Open the App Store on a iPhone. Of the four tabs, two are game-centric (“Games” and “Arcade”). Another (“Today”) has been consistently using more than half of its features for games.
In their most recent operating systems, they have released a separate app specifically for games (look at that domain, even).
https://games.apple.com
They created the Game Porting Toolkit.
https://developer.apple.com/games/game-porting-toolkit/
When they discontinue Rosetta next year, they’ll continue limited support specifically for old games.
https://developer.apple.com/documentation/apple-silicon/abou...
Plus, whenever they announce new chips they feature games and gaming personalities in the keynote.
Those are clear signs they are interested in gaming happening on their platforms.

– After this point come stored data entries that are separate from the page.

DFT results

Compound	Symmetry	Method	Remark	Alloy formation enthalpy from the P4̄m2 parent compounds Ba₂Pt₄GeSb₃ and Sr₂Pt₄GeSb₃ [meV per atom]
BaSrPt₄GeSb₃	I2₁2₁2₁	SevenNet-l3i5 (machine-learned potential)	doubtful: the cell and its end members may not have kept one structure	-1.827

Crystal  Space group  Method  Calculated band gap [eV]
Ba2ThO4  Pbam  DFT (r2SCAN)  3.58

DFT results

Crystal & Theory & Mean atomic volume [Å^3/atom] \\
\hline
rocksalt CsBr & DFT-PBE & 50.5 \\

magnesium indium sulfide [R-3m] was studied in r2SCAN+D3(BJ), where its hole mass (harmonic mean over directions) equals 1.000 m_e, its shear modulus (Hill average) equals 18.19 GPa, its Young's modulus (Hill average) equals 47.23 GPa, its elastic constant C11 equals 89.06 GPa and its elastic constant C12 equals 37.87 GPa.
Sc2Ge2O5 [P-3m1] was studied in r²SCAN (remark: doubtful), where its hole mass (harmonic mean over directions) equals 1.070 m_e.
Within PET-OMat-S (machine-learned potential), Al3In3Sb4As2 [P3m1] (remark: without LO-TO splitting) is found to have a top optical phonon of 332 cm⁻¹.
Na2Nb2SeS5 [Cm] was studied in WC, where its density of states within about 0.2 eV of the Fermi level equals 0.182 states/eV per atom.
AuPd2CuSn2 intermetallic [P3m1] (-0.5% [1-100] uniaxial strain) was studied in GAM, where its volume equals 17.7 Å³ per atom.
Within r²SCAN, Pd2Si [P-62m] (+2% biaxial strain in the (10-10) plane, other dimensions held) is found to have a density of states within about 0.2 eV of the Fermi level of 0.214 states/eV per atom, an energy relative to the unstrained cell of 12.82 meV/atom and a mean in-plane stress, positive in tension of 6.798 GPa.
Within HSE06+D3, SF6 [Im-3m] (at 6 GPa) (remark: doubtful) is found to have a hole mass (harmonic mean over directions) of 4.812 m_e.
Hg2MgSeTe2 [P3m1] was studied in WC, where its volume equals 32.2 Å³ per atom.
Within HSE, ZrInAl2 intermetallic [P4/mmm] is found to have a density of states within about 0.2 eV of the Fermi level of 0.465 states/eV per atom, a shear modulus (Hill average) of 45.89 GPa, a Young's modulus (Hill average) of 119.1 GPa, an elastic constant C11 of 143.9 GPa, an elastic constant C12 of 95.14 GPa and an elastic constant C13 of 58.10 GPa.
Within GGA-PBEsol, Co4Mn3 intermetallic [R-3m] is found to have a volume of 10.1 Å³ per atom.
NbGeW2Si2 [Amm2] was studied in HSE, where its calculated band gap equals 0.00 eV.
C10H10Cl2HgN6O2 [P-1] (at 6 GPa) was studied in PET-OMAD-S+D3(BJ) (machine-learned potential), where its lowest optical phonon at the zone centre (negative if imaginary) equals 23.39 cm⁻¹.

Whether they’re succeeding at it is another story.
And how about all the games no longer on the App Store?
Say, Flight Control (one of the first games to hit a million unit sales), or the Infinity Blade series (which wiki says was removed due to incompatibility with newer Apple platform changes)?
Both of those examples are old and precede current efforts. Plus, for the third time:
> Whether they’re succeeding at it is another story.
I’m not arguing Apple excels or is even decent at video games, I’m simply pointing out that it’s clear they are interested in having them on their platforms.
Of course they also took the route of inventing a new 3d api Metal which is at odds with Vulkan. There is HoneyKrisp of course, but if one want's decent gaming on an M1 or M2 laptop, Asahi Linux is actually the superior choice.
I don't think one can call it even close to success when the best way to run AAA games on your hardware is to literally replace the entire operating system which uses cobbled together components like FEX and wine/proton, etc... the fact that that works with more games is insane.
Again:
> Whether they’re succeeding at it is another story.
You may disagree with their strategy all you like. You may even think they are doing everything wrong, that’s perfectly legitimate. But they are clearly interested in having gaming happen on their platforms. The claim that they aren’t is the only thing I disputed.